2. The Celtic fortification

The fortification situated on the Kegelriß

Archaeological research has proved that the rampart having a height between 2 and 6 meters, is dated back to the time between 150 and 80 before Christ. The fortification surrounds a surface of about 16 hectares and only the wall (map No. 1) with parts of a trench lying off (map No. 2) is still visible today. On three places the circular wall is cut and crossed by modern forestry roads. Despite the good situation of the circular wall no gate system can be recognised anywhere. In southwest direction the fortification goes the steep slope down to enclose a source having water even today (map No. 4).
During excavation works the construction of a wall, made of wood and soil, was found in 1989. Originally this construction was more than 6 meters tall. The front line of this wall shows, at intervals of 3.4 m, upright vertical posts being connected with wooden bars and cross tie bolts. Due to the decay of the wooden posts the wood-soil-construction is sunken and only visible in the shape of a wall.

The legend of the skittles

Once upon a time a fort as well as a mine site, being close to the fort, were located on the castle hill in the Ambringer Grund (Kegelriß). The mine delivered an enormous amount of gold and silver, therefore, the lords collected great treasures in subterranean vaults. One part of this treasure were skittles consisting of nine silver pins and three golden balls. During holidays, the mineworkers played with them. The golden key granting access to the vaults, was kept safe in the castle church of Saint Martin. When the castle fell into the hands of the enemy, Heini, a hermit living close to the castle, saved the key. Brother Heini who was buried together with the key close to the Eselsbrunnen (Radstube am Bergbaupfad – wheel chamber situated on the mining path) must protect as a ghost, the treasure together with a black giant and a bear in the subterranean vaults (old mine tunnel).

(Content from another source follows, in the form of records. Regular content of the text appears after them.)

H 5.852 3.094 6
H 9.753 3.094 6
H 13.655 3.094 6
H 1.951 4.708 6
H 5.852 4.708 6
H 9.753 4.708 6
H 13.655 4.708 6
H 1.951 6.996 6
H 5.852 6.996 6
H 9.753 6.996 6
H 13.655 6.996 6
H 1.951 8.61 6
H 5.852 8.61 6
H 9.753 8.61 6
H 13.655 8.61 6
H 1.951 10.897 6
H 5.852 10.897 6
H 9.753 10.897 6
H 13.655 10.897 6
H 1.951 12.511 6
H 5.852 12.511 6
H 9.753 12.511 6
H 13.655 12.511 6
H 1.951 14.798 6
H 5.852 14.798 6
H 9.753 14.798 6
H 13.655 14.798 6
Si 1.951 1.951 6.955
Si 5.852 1.951 6.955
Si 9.753 1.951 6.955
Si 13.655 1.951 6.955
Si 1.951 5.852 6.955
Si 5.852 5.852 6.955
Si 9.753 5.852 6.955
Si 13.655 5.852 6.955
Si 1.951 9.753 6.955
Si 5.852 9.753 6.955
Si 9.753 9.753 6.955
Si 13.655 9.753 6.955
Si 1.951 13.655 6.955
Si 5.852 13.655 6.955
Si 9.753 13.655 6.955
Si 13.655 13.655 6.955
Si 0 1.951 8.3
Si 3.901 1.951 8.3
Si 7.803 1.951 8.3
Si 11.704 1.951 8.3
Si 0 5.852 8.3
Si 3.901 5.852 8.3
Si 7.803 5.852 8.3
Si 11.704 5.852 8.3
Si 0 9.753 8.3
Si 3.901 9.753 8.3
Si 7.803 9.753 8.3
Si 11.704 9.753 8.3
Si 0 13.655 8.3
Si 3.901 13.655 8.3
Si 7.803 13.655 8.3
Si 11.704 13.655 8.3
Si 3.92 -0.001 9.646
Si 15.539 0.002 9.643
Si 3.948 3.894 9.624
Si 7.775 3.897 9.64
Si 11.745 3.903 9.643
Si 15.598 3.891 9.626
Si 3.921 7.806 9.639
Si 7.754 7.805 9.648
Si 11.719 7.805 9.642
Si 15.566 7.815 9.614
Si 3.956 11.709 9.629
Si 15.58 11.703 9.65
Si 7.761 0.007 9.66
Si 11.719 0.003 9.652
Si 7.802 11.696 9.66
Si 11.755 11.697 9.655
Si 1.917 0 10.879
Si 9.744 0.013 10.93
Si 1.978 3.9 10.876
Si 9.759 3.893 10.9
Si 1.924 7.808 10.873
Si 9.732 7.801 10.91
Si 1.981 11.709 10.875
Si 9.792 11.66 10.941
Si 13.691 3.879 11.043
Si 13.662 7.84 11.031
Si 5.829 0 11.094
Si 13.623 0.005 11.1
Si 5.849 3.88 11.058
Si 5.826 7.809 11.081
Si 5.866 11.718 11.067
Si 13.672 11.7 11.104
Si 1.946 1.951 12.186
Si 9.664 5.839 12.193
Si 1.927 5.856 12.175
Si 1.95 9.757 12.18
Si 9.77 13.643 12.213
Si 1.951 13.656 12.188
Si 9.753 1.977 12.256
Si 13.724 5.866 12.335
Si 9.802 9.703 12.291
Si 5.771 5.827 12.426
Si 5.84 1.95 12.489
Si 13.656 1.965 12.497
Si 13.657 9.744 12.503
Si 5.818 9.781 12.456
Si 5.851 13.652 12.488
Si 13.655 13.657 12.496
Si 11.664 5.888 13.451
Si 0.116 1.846 13.714
Si 7.903 1.877 13.727
Si 3.774 2.059 13.716
Si 3.748 5.743 13.695
Si 7.782 5.772 13.664
Si 0.09 5.957 13.693
Si 0.123 9.648 13.704
Si 7.843 9.797 13.72
Si 3.773 9.866 13.711
Si 3.784 13.554 13.718
Si 11.598 13.552 13.74
Si 0.119 13.757 13.718
Si 7.919 13.756 13.722
Si 11.614 2.081 13.785
Si 11.636 9.713 13.824
Si 2.901 0.002 14.442
Si 0.971 3.908 14.43
Si 2.89 7.805 14.421
Si 0.996 11.702 14.442
Si 8.857 11.747 14.431
Si 10.708 0.009 14.467
Ga 8.713 7.752 14.574
Si 8.517 3.877 14.773
Si 10.883 4.084 14.91
Si 11.084 7.66 14.983
Si 0.673 0 15.133
Si 8.483 0.009 15.071
Si 3.2 3.909 15.126
Si 0.661 7.796 15.114
Si 3.225 11.708 15.135
Si 11.065 11.67 15.118
Si 12.295 5.765 15.793

A slab (GaH32Si112, net moment 1 μB), relaxed in r2SCAN+rVV10 with the first 64 atoms held:
145
Lattice="15.6054 0 0 0 15.6054 0 0 0 25" pbc="T T F"
H 1.951 0.807 6
H 5.852 0.807 6
H 9.753 0.807 6
H 13.655 0.807 6
H 1.951 3.094 6
H 5.852 3.094 6
H 9.753 3.094 6
H 13.655 3.094 6
H 1.951 4.708 6
H 5.852 4.708 6
H 9.753 4.708 6
H 13.655 4.708 6
H 1.951 6.996 6
H 5.852 6.996 6
H 9.753 6.996 6
H 13.655 6.996 6
H 1.951 8.61 6
H 5.852 8.61 6
H 9.753 8.61 6
H 13.655 8.61 6
H 1.951 10.897 6
H 5.852 10.897 6
H 9.753 10.897 6
H 13.655 10.897 6
H 1.951 12.511 6
H 5.852 12.511 6
H 9.753 12.511 6
H 13.655 12.511 6
H 1.951 14.798 6
H 5.852 14.798 6
H 9.753 14.798 6
H 13.655 14.798 6
Si 1.951 1.951 6.955
Si 5.852 1.951 6.955
Si 9.753 1.951 6.955
Si 13.655 1.951 6.955
Si 1.951 5.852 6.955
Si 5.852 5.852 6.955
Si 9.753 5.852 6.955
Si 13.655 5.852 6.955
Si 1.951 9.753 6.955
Si 5.852 9.753 6.955
Si 9.753 9.753 6.955
Si 13.655 9.753 6.955
Si 1.951 13.655 6.955
Si 5.852 13.655 6.955
Si 9.753 13.655 6.955
Si 13.655 13.655 6.955
Si 0 1.951 8.3
Si 3.901 1.951 8.3
Si 7.803 1.951 8.3
Si 11.704 1.951 8.3
Si 0 5.852 8.3
Si 3.901 5.852 8.3
Si 7.803 5.852 8.3
Si 11.704 5.852 8.3
Si 0 9.753 8.3
Si 3.901 9.753 8.3
Si 7.803 9.753 8.3
Si 11.704 9.753 8.3
Si 0 13.655 8.3
Si 3.901 13.655 8.3
Si 7.803 13.655 8.3
Si 11.704 13.655 8.3
Si 7.779 -0.001 9.63
Si 11.76 -0.001 9.636
Si 3.9 3.91 9.62
Si 7.749 3.905 9.638
Si 11.722 3.908 9.644
Si 15.552 3.907 9.626
Si 3.975 7.802 9.645
Si 15.592 7.805 9.643
Si 15.55 11.704 9.633
Si 3.941 15.595 9.614
Si 15.594 15.603 9.633
Si 7.802 7.789 9.671
Si 11.745 7.791 9.669
Si 3.931 11.709 9.651
Si 7.759 11.707 9.66
Si 11.707 11.709 9.661
Si 1.918 3.906 10.875
Si 9.731 3.91 10.895
Si 1.989 7.809 10.876
Si 1.924 11.704 10.876
Si 9.726 11.699 10.949
Si 1.98 15.603 10.875
Si 9.772 15.58 10.872
Si 5.801 3.932 11.035
Si 9.779 7.753 10.974
Si 5.845 15.575 11.031
Si 13.647 3.926 11.062
Si 5.888 7.805 11.108
Si 13.687 7.817 11.088
Si 5.841 11.715 11.108
Si 13.638 11.702 11.073
Si 13.69 15.601 11.064
Si 9.796 1.932 12.133
Si 1.963 1.952 12.175
Si 1.952 5.857 12.179
Si 1.953 9.757 12.189
Si 1.957 13.655 12.183
Si 9.719 13.682 12.25
Si 5.762 1.947 12.326
Si 9.712 5.76 12.338
Si 9.735 9.737 12.256
Si 13.734 1.965 12.416
Si 5.839 5.835 12.492
Si 13.683 5.863 12.479
Si 5.865 9.766 12.502
Si 13.653 9.769 12.488
Si 5.862 13.681 12.508
Si 13.689 13.654 12.461
Si 7.822 1.936 13.438
Si 11.675 1.97 13.586
Si 3.799 1.852 13.696
Si 0.144 2.06 13.704
Si 0.134 5.756 13.712
Si 3.778 5.964 13.706
Si 11.606 9.648 13.744
Si 3.791 9.658 13.71
Si 0.117 9.863 13.713
Si 0.131 13.553 13.714
Si 11.636 13.716 13.687
Si 3.787 13.767 13.711
Si 7.824 5.745 13.836
Si 11.685 6.065 13.805
Si 7.899 9.837 13.764
Si 7.914 13.717 13.796
Si 1.014 0.003 14.43
Si 2.916 3.905 14.424
Si 10.852 3.999 14.387
Si 1.002 7.814 14.442
Si 2.909 11.711 14.439
Si 10.713 11.7 14.441
Ga 8.799 7.79 14.683
Si 10.964 0.081 14.793
Si 8.597 0.156 14.872
Si 8.555 3.736 14.868
Si 8.499 11.761 15.01
Si 3.243 0.013 15.121
Si 0.689 3.904 15.126
Si 3.231 7.811 15.126
Si 0.681 11.707 15.131
Si 11.188 7.853 15.252
Si 7.365 1.933 15.825

A slab (GaH32Si112, net moment 1 μB), relaxed in r2SCAN+rVV10 with the first 64 atoms held:
145
Lattice="15.6054 0 0 0 15.6054 0 0 0 25" pbc="T T F"
H 1.951 0.807 6
H 5.852 0.807 6
H 9.753 0.807 6
H 13.655 0.807 6
H 1.951 3.094 6
H 5.852 3.094 6
H 9.753 3.094 6
H 13.655 3.094 6
H 1.951 4.708 6
H 5.852 4.708 6
H 9.753 4.708 6
H 13.655 4.708 6
H 1.951 6.996 6
H 5.852 6.996 6
H 9.753 6.996 6
H 13.655 6.996 6
H 1.951 8.61 6
H 5.852 8.61 6
H 9.753 8.61 6
H 13.655 8.61 6
H 1.951 10.897 6
H 5.852 10.897 6
H 9.753 10.897 6
H 13.655 10.897 6
H 1.951 12.511 6
H 5.852 12.511 6
H 9.753 12.511 6
H 13.655 12.511 6
H 1.951 14.798 6
H 5.852 14.798 6
H 9.753 14.798 6
H 13.655 14.798 6
Si 1.951 1.951 6.955
Si 5.852 1.951 6.955
Si 9.753 1.951 6.955
Si 13.655 1.951 6.955
Si 1.951 5.852 6.955
Si 5.852 5.852 6.955
Si 9.753 5.852 6.955
Si 13.655 5.852 6.955
Si 1.951 9.753 6.955
Si 5.852 9.753 6.955
Si 9.753 9.753 6.955
Si 13.655 9.753 6.955
Si 1.951 13.655 6.955
Si 5.852 13.655 6.955
Si 9.753 13.655 6.955
Si 13.655 13.655 6.955
Si 0 1.951 8.3
Si 3.901 1.951 8.3
Si 7.803 1.951 8.3
Si 11.704 1.951 8.3
Si 0 5.852 8.3
Si 3.901 5.852 8.3
Si 7.803 5.852 8.3
Si 11.704 5.852 8.3
Si 0 9.753 8.3
Si 3.901 9.753 8.3
Si 7.803 9.753 8.3
Si 11.704 9.753 8.3
Si 0 13.655 8.3
Si 3.901 13.655 8.3
Si 7.803 13.655 8.3
Si 11.704 13.655 8.3
Si 3.916 0.002 9.638
Si 7.75 0 9.642
Si 11.721 0 9.636
Si 15.565 0.012 9.614
Si 3.949 3.898 9.625
Si 15.575 3.896 9.65
Si 3.925 7.802 9.647
Si 15.541 7.805 9.641
Si 3.945 11.705 9.621
Si 7.777 11.7 9.643
Si 15.6 11.695 9.621
Si 7.803 3.897 9.663
Si 11.748 3.901 9.66
Si 7.774 7.81 9.667
Si 11.723 7.805 9.654
Si 11.737 11.702 9.651
Si 1.921 0.003 10.876
Si 1.976 3.899 10.873
Si 1.92 7.801 10.876
Si 9.757 7.828 10.948
Si 1.977 11.704 10.874
Si 9.75 11.691 10.922
Si 9.731 15.603 10.892
Si 13.66 0.033 11.029
Si 9.787 3.898 10.959
Si 13.697 11.681 11.033
Si 5.821 0.003 11.075
Si 5.859 3.893 11.055
Si 13.668 3.888 11.106
Si 5.838 7.802 11.093
Si 13.631 7.808 11.099
Si 5.846 11.706 11.051
Si 9.803 1.909 12.25
Si 1.947 1.952 12.183
Si 1.948 5.849 12.181
Si 1.946 9.754 12.179
Si 1.933 13.656 12.179
Si 9.686 13.657 12.194
Si 9.783 5.875 12.266
Si 9.772 9.777 12.292
Si 13.733 13.663 12.325
Si 5.787 13.649 12.445
Si 13.645 1.925 12.509
Si 5.82 1.957 12.464
Si 5.823 5.821 12.456
Si 13.662 5.846 12.487
Si 5.815 9.778 12.458
Si 13.662 9.778 12.488
Si 11.683 13.661 13.452
Si 0.116 1.84 13.711
Si 7.88 1.891 13.689
Si 3.771 2.056 13.716
Si 3.775 5.74 13.707
Si 7.847 5.806 13.722
Si 0.12 5.949 13.707
Si 0.118 9.651 13.704
Si 7.839 9.828 13.712
Si 3.769 9.87 13.707
Si 3.754 13.55 13.704
Si 7.828 13.672 13.667
Si 0.092 13.757 13.696
Si 11.601 1.895 13.807
Si 11.634 5.816 13.757
Si 11.644 9.843 13.796
Si 2.884 0.001 14.431
Si 0.994 3.895 14.44
Si 8.871 3.853 14.426
Si 2.91 7.804 14.426
Si 0.978 11.71 14.428
Ga 8.726 7.823 14.629
Si 8.546 11.765 14.785
Si 8.552 15.567 14.813
Si 11.118 7.82 14.91
Si 10.92 11.872 14.905
Si 10.929 15.449 14.907
Si 3.223 3.901 15.136
Si 11.079 3.873 15.058
Si 0.683 7.801 15.114
Si 3.206 11.712 15.131
Si 0.655 15.595 15.121
Si 12.187 13.657 15.817

A slab (GaH32Si112, net moment 1 μB), relaxed in r2SCAN+rVV10 with the first 64 atoms held:
145
Lattice="15.6054 0 0 0 15.6054 0 0 0 25" pbc="T T F"
H 1.951 0.807 6
H 5.852 0.807 6
H 9.753 0.807 6
H 13.655 0.807 6
H 1.951 3.094 6
H 5.852 3.094 6
H 9.753 3.094 6
H 13.655 3.094 6
H 1.951 4.708 6
H 5.852 4.708 6
H 9.753 4.708 6
H 13.655 4.708 6
H 1.951 6.996 6
H 5.852 6.996 6
H 9.753 6.996 6
H 13.655 6.996 6
H 1.951 8.61 6
H 5.852 8.61 6
H 9.753 8.61 6
H 13.655 8.61 6
H 1.951 10.897 6
H 5.852 10.897 6
H 9.753 10.897 6
H 13.655 10.897 6
H 1.951 12.511 6
H 5.852 12.511 6
H 9.753 12.511 6
H 13.655 12.511 6
H 1.951 14.798 6
H 5.852 14.798 6
H 9.753 14.798 6
H 13.655 14.798 6
Si 1.951 1.951 6.955
Si 5.852 1.951 6.955
Si 9.753 1.951 6.955
Si 13.655 1.951 6.955
Si 1.951 5.852 6.955
Si 5.852 5.852 6.955
Si 9.753 5.852 6.955
Si 13.655 5.852 6.955
Si 1.951 9.753 6.955
Si 5.852 9.753 6.955
Si 9.753 9.753 6.955
Si 13.655 9.753 6.955
Si 1.951 13.655 6.955
Si 5.852 13.655 6.955
Si 9.753 13.655 6.955
Si 13.655 13.655 6.955
Si 0 1.951 8.3
Si 3.901 1.951 8.3
Si 7.803 1.951 8.3
Si 11.704 1.951 8.3
Si 0 5.852 8.3
Si 3.901 5.852 8.3
Si 7.803 5.852 8.3
Si 11.704 5.852 8.3
Si 0 9.753 8.3
Si 3.901 9.753 8.3
Si 7.803 9.753 8.3
Si 11.704 9.753 8.3
Si 0 13.655 8.3
Si 3.901 13.655 8.3
Si 7.803 13.655 8.3
Si 11.704 13.655 8.3
Si 3.948 0 9.637
Si 7.773 0.002 9.643
Si 11.76 -0.001 9.632
Si 15.593 0.001 9.645
Si 3.911 3.899 9.64
Si 7.758 3.899 9.632
Si 11.719 3.901 9.64
Si 15.553 3.904 9.64
Si 3.961 7.805 9.639
Si 15.588 7.803 9.641
Si 3.919 11.707 9.639
Si 7.749 11.703 9.642
Si 15.546 11.705 9.637
Si 7.801 7.801 9.657
Si 11.759 7.8 9.654
Si 11.723 11.703 9.65
Si 1.98 0.018 10.9
Si 1.924 3.92 10.9
Si 9.73 3.92 10.894
Si 1.979 7.804 10.879
Si 9.79 7.801 10.933
Si 1.923 11.708 10.875
Si 9.727 11.688 10.895
Si 9.776 15.597 10.87
Si 5.834 3.882 11.047
Si 13.629 3.891 11.069
Si 5.879 7.816 11.079
Si 13.687 7.804 11.088
Si 5.824 11.709 11.079
Si 13.638 11.697 11.089
Si 5.856 15.599 11.083
Si 13.676 15.591 11.071
Si 1.929 1.973 12.218
Si 9.761 1.952 12.167
Si 1.925 5.874 12.206
Si 1.921 9.753 12.175
Si 9.734 9.763 12.24
Si 1.937 13.659 12.193
Si 9.752 13.656 12.185
Si 9.749 5.827 12.267
Si 13.658 1.931 12.448
Si 5.868 5.827 12.41
Si 5.799 1.951 12.465
Si 13.674 5.835 12.457
Si 5.876 9.771 12.482
Si 13.672 9.755 12.496
Si 5.839 13.656 12.486
Si 13.652 13.65 12.478
Si 11.604 1.833 13.674
Si 7.873 1.941 13.656
Si 0.073 2.067 13.719
Si 0.108 5.781 13.706
Si 7.848 5.84 13.724
Si 3.845 5.902 13.653
Si 11.619 9.641 13.742
Si 0.152 9.836 13.722
Si 3.781 9.756 13.666
Si 7.907 13.547 13.711
Si 0.104 13.559 13.717
Si 11.586 13.742 13.702
Si 3.774 13.778 13.72
Si 3.759 1.909 13.754
Si 11.67 6.012 13.751
Si 7.903 9.873 13.754
Si 0.952 0.024 14.428
Si 10.896 3.933 14.429
Si 10.703 11.683 14.43
Si 8.823 15.56 14.424
Si 2.841 3.958 14.507
Si 2.851 11.753 14.461
Ga 8.814 7.843 14.648
Si 8.6 3.882 14.724
Si 0.616 7.79 14.865
Si 3.271 7.8 14.904
Si 3.185 0.027 15.112
Si 0.632 11.706 15.142
Si 8.476 11.727 15.123
Si 11.05 15.603 15.114
Si 0.584 3.93 15.18
Si 11.198 7.821 15.215
Si 1.916 6.711 16.401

Information: In Germany 28 legends are famous telling the story of golden and silver skittles (among others the legend of Belchen as well as of Zähringen castle). Most of these legends are linked to castles and the mining industry. Since the Middle Ages, the skittles have been known in Europe and were played by miners. However, we do not know how old the legends of the golden skittles are. Usually they were documented in the 19th century.